With a plethora of options at our disposal, things get even more complicated thanks to misleading ads and fleeting trends. Sweetened breakfast cereals, sandwiches loaded with mayonnaise or juices with too much sugar are extremely bad for your waistline.

Take your morning fill
The dieticians insist that skipping breakfast, even if you’re trying to cut down on your overall calorie intake, is never a good idea. Geeta Shenoy, a dietician and nutritionist who practises in Chembur, Mumbai said, “Breakfast is the most important meal, as it kick starts the day by boosting energy levels at the beginning of the day.” Skipping breakfast means dealing with a host of evils such as sluggishness, irritability, eventual weight gain (since your body slips into starvation mode), difficulty focusing on tasks, and more.  Also, hunger pangs will hit you hard hours later and you’ll be tempted to grab unhealthy snacks to curb your appetite.

Don’t go overboard
However, treating yourself to a good breakfast is often misconstrued or taken for granted by too many people.  Another dietician, Neha Chandna who works in Khar explained that people go overboard when they’re advised to have a good breakfast, treating it like a free pass to have whatever they want. “They end up eating oily, fried and heavy food which instead of giving them energy takes away a lot of energy,” she said. Khushboo Sahijwani, who also specialises in nutrition, opined that many Indians aren’t even used to the idea of sitting down for breakfast and treating it like a proper meal.  They either skip it completely or grab something on the go (probably oily and fattening) like a vada pav or missal pav.

The supermarket offenders
Most of the nutritionists pointed out the worst of the lot like white bread-based options and sugary trendy picks such as cereals that aren’t healthy at all.  There’s also office canteen food with generous amounts of oil such as samosas and vadas.
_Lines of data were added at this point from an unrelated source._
Relaxed structures: Cmcm InPO4(011) on Fd-3m Si(100)

1 cell of InPO4(011) on 4 of Si(100), with [100] along [001]; the film is strained by +4.0% and +1.9% in the plane and −1.8% along its normal. The learned potential PET-MAD placed the film on the substrate, for up to three pairs of terminations. DFT then relaxed up to 6 Å on each side of the interface, with the rest of the substrate held and the rest of the film rigid, and the same atoms of each slab alone.

The interface (8 H, 14 In, 56 O, 14 P and 68 Si atoms), relaxed in r2SCAN+rVV10:
160
Lattice="3.8403 3.8403 0 -7.6806 7.6806 0 0 0 56" pbc="T T F"
H -1.918 5.5 7.122
H 1.923 5.5 7.122
H -5.758 9.34 7.122
H -1.918 9.34 7.122
H -1.926 3.691 8.272
H 1.915 3.691 8.272
H -5.766 7.531 8.272
H -1.926 7.531 8.272
Si -1.921 2.223 8.496
Si 1.92 2.223 8.496
Si -5.761 6.063 8.496
Si -1.921 6.063 8.496
Si -0.001 1.896 9.787
Si -3.842 5.736 9.787
Si -0.001 5.736 9.787
Si -3.842 9.576 9.787
Si 0 3.818 11.143
Si -3.84 7.658 11.143
Si 0 7.658 11.143
Si -3.84 11.498 11.143
Si -1.921 3.842 12.499
Si 1.92 3.842 12.499
Si -5.761 7.683 12.499
Si -1.921 7.683 12.499
Si -1.92 1.92 13.854
Si 1.92 1.92 13.854
Si -5.76 5.76 13.854
Si -1.92 5.76 13.854
Si 0 1.92 15.212
Si -3.84 5.76 15.212
Si 0 5.76 15.212
Si -3.84 9.601 15.212
Si 0 0 16.569
Si -3.84 3.84 16.569
Si 0 3.84 16.569
Si -3.84 7.681 16.569
Si -1.92 3.84 17.927
Si 1.92 3.84 17.927
Si -5.76 7.681 17.927
Si -1.92 7.681 17.927
Si -1.92 1.92 19.285
Si 1.92 1.92 19.285
Si -5.76 5.76 19.285
Si -1.92 5.76 19.285
Si 0 1.92 20.643
Si -3.84 5.76 20.643
Si 0 5.76 20.643
Si -3.84 9.601 20.643
Si 0 0 22
Si -3.84 3.84 22
Si 0 3.84 22
Si -3.84 7.681 22
Si -1.92 3.84 23.358
Si 1.92 3.84 23.358
Si -5.76 7.681 23.358
Si -1.92 7.681 23.358
Si -1.92 1.92 24.716
Si 1.92 1.92 24.716
Si -5.76 5.76 24.716
Si -1.92 5.76 24.716
Si -0.004 1.952 26.004
Si -3.84 5.704 26.105
Si -0.008 5.802 26.107
Si -3.825 9.584 26.087
Si 0.046 0.069 27.334
Si -0.039 3.832 27.375
Si -3.805 7.625 27.444
Si -0.041 7.672 27.588
Si 1.934 3.828 28.605
Si -5.746 7.727 28.75
Si -1.868 3.849 28.838
Si -2.017 7.638 29.006
Si -5.039 9.688 29.899
Si -1.745 1.808 30.026
Si -2.604 9.724 30.065
Si -1.774 5.665 30.37
O -0.143 1.383 30.484
O -3.083 5.138 31.401
O 1.976 2.134 31.464
P 0.428 2.141 31.735
O -0.223 3.481 31.711
In 0.398 5.52 31.959
In -5.755 6.616 32.5
O 0.109 1.321 32.949
P -3.098 4.94 32.967
O 0.311 7.325 33.3
O -1.705 5.255 33.506
O -4.141 5.866 33.554
O 1.185 4.47 33.786
O -2.602 8.143 33.908
O -5.132 8.404 33.855
O -3.554 10.421 33.876
P -3.792 8.964 34.408
In 0.574 0.92 34.904
In -1.22 6.792 34.885
P 1.05 4.446 35.286
O 0.631 2.998 35.803
O 2.474 4.8 35.925
O 0.056 5.441 35.865
O -3.912 9.125 35.911
O -2.872 6.341 36.318
O -0.876 8.392 36.313
O -2.288 3.892 36.463
O -6.133 7.676 36.459
P -3.298 4.938 36.887
In -0.929 2.568 37.424
In -2.849 8.327 37.425
P -6.241 7.879 37.962
O 0.413 1.232 38.38
O -3.478 5.121 38.386
O -4.84 8.303 38.534
O -2.804 10.311 38.538
O -0.558 4.216 38.845
O 1.249 6.044 38.843
O 1.867 3.599 39.003
O -1.92 7.393 38.995
P 0.843 4.637 39.419
In -2.548 4.186 39.956
In -4.468 9.948 39.956
P -2.1 7.578 40.493
O 0.663 4.82 40.917
O -3.127 8.611 40.912
O -2.503 6.17 41.07
O -0.699 8.002 41.066
O 1.55 1.902 41.375
O 3.583 3.915 41.377
O -1.619 3.251 41.527
O -5.512 7.138 41.534
P -6.537 8.176 41.951
In 1.593 3.885 42.488
In -4.167 5.807 42.487
P -1.799 3.436 43.025
O -2.829 4.467 43.44
O -6.716 8.36 43.449
O -0.397 3.86 43.626
O 1.617 5.875 43.628
O -3.752 7.43 43.872
O -1.95 9.232 43.874
O 2.545 2.937 44.021
O -1.322 6.801 44.145
P -2.363 7.843 44.492
In -5.719 7.357 44.937
In -0.014 5.495 45.162
P 2.381 3.102 45.516
O 1.366 4.112 46.004
O -2.582 8.058 45.968
O -5.686 9.368 46.077
O -3.888 11.175 46.079
O -4.873 6.51 46.536
O -1.557 5.051 46.724
O 0.43 7.036 46.724
O -0.972 2.609 47.093
In 0.439 1.208 47.431
P -2.062 3.701 47.453
In -1.733 7.204 47.65
P -4.944 6.576 48.072
O -6.019 7.656 48.516
O -3.569 6.984 48.612
O -1.517 9.042 48.608
O -2.292 3.932 48.886

The strained slab of Cmcm InPO4(011) alone (14 In, 56 O and 14 P atoms), relaxed in r2SCAN+rVV10:
84
Lattice="3.8403 3.8403 0 -7.6806 7.6806 0 0 0 32" pbc="T T F"
O -0.498 1.582 6.743
O -5.919 8.377 7.45
O 1.335 3.194 7.463
P 0.714 1.82 7.653
O -2.672 3.315 7.946
In 1.777 5.149 8.101
O -3.941 5.507 8.101
In -4.881 7.174 8.742
P -3.01 4.494 8.877
O 0.005 1.655 9.091
O -1.742 5.239 9.338
O 1.252 4.357 9.946
O -2.934 7.912 9.89
O -5.03 9.09 9.924
O -2.848 10.487 9.896
O -3.763 4 10.099
P -3.564 9.213 10.45
In -1.321 6.594 10.9
In 0.729 1.113 10.963
P 1.138 4.464 11.447
O -3.652 9.332 11.949
O 0.737 3.04 12.01
O 2.574 4.856 12.003
O 0.13 5.463 11.956
O -2.91 6.367 12.372
O -6.057 7.78 12.535
O -0.867 8.36 12.467
O -2.201 3.966 12.573
P -3.281 4.951 12.977
In -0.911 2.581 13.514
In -2.831 8.34 13.515
P -6.223 7.892 14.052
O 0.43 1.245 14.47
O -3.46 5.134 14.476
O -4.823 8.316 14.624
O -2.786 10.324 14.628
O -0.541 4.229 14.935
O 1.267 6.057 14.933
O 1.885 3.612 15.093
O -1.903 7.406 15.085
P 0.861 4.65 15.509
In -2.53 4.199 16.047
In -4.45 9.961 16.046
P -2.082 7.591 16.583
O 0.681 4.833 17.007
O -3.109 8.624 17.002
O -2.485 6.183 17.16
O -0.682 8.015 17.156
O 1.568 1.915 17.465
O 3.6 3.928 17.467
O -1.602 3.264 17.617
O -5.495 7.151 17.624
P -6.519 8.189 18.041
In 1.611 3.898 18.578
In -4.149 5.82 18.577
P -1.781 3.449 19.115
O -2.811 4.48 19.53
O -6.699 8.373 19.539
O -0.38 3.873 19.716
O 1.635 5.888 19.718
O -3.735 7.443 19.962
O -1.932 9.245 19.965
O 2.563 2.95 20.111
O -1.304 6.814 20.235
P -2.345 7.856 20.582
In -5.701 7.37 21.027
In 0.004 5.508 21.252
P 2.398 3.115 21.605
O 1.384 4.125 22.094
O -2.564 8.071 22.058
O -5.668 9.381 22.167
O -3.871 11.188 22.169
O -4.856 6.523 22.626
O -1.539 5.064 22.814
O 0.448 7.049 22.813
O -0.954 2.622 23.183
In 0.456 1.221 23.521
P -2.044 3.714 23.543
In -1.715 7.217 23.74
P -4.926 6.589 24.163
O -6.002 7.669 24.606
O -3.552 6.997 24.702
O -1.499 9.055 24.698
O -2.275 3.945 24.975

Fried food options wreak havoc on our systems when consumed early in the day with such an alarming regularity.

Catching them young
Millennials, while better exposed to nutrition, diet trends and even fitness apps don’t fare much better themselves.  “Sometimes, when they cannot procure healthy options, they go for whatever is available at work or college,” Chandna said. Shenoy offered that young adolescent girls are especially vulnerable and resort to distorted views when it comes to breakfast, picking options like simply fruit or milk or popular sugary cereals, causing a spike in insulin levels following which they feel ravenous later in the day and indulge in unhealthy choices like pizzas. The nutritionists offer wholesome options that can help you navigate across an endless labyrinth of choices. Your best bet is to stick to the healthiest and traditional breakfast options that are available in your kitchen such as rolled oats with milk, upma (with sprouts), scrambled eggs with vegetables,  poha, simple idlis (no butter!) and plain homemade dosas.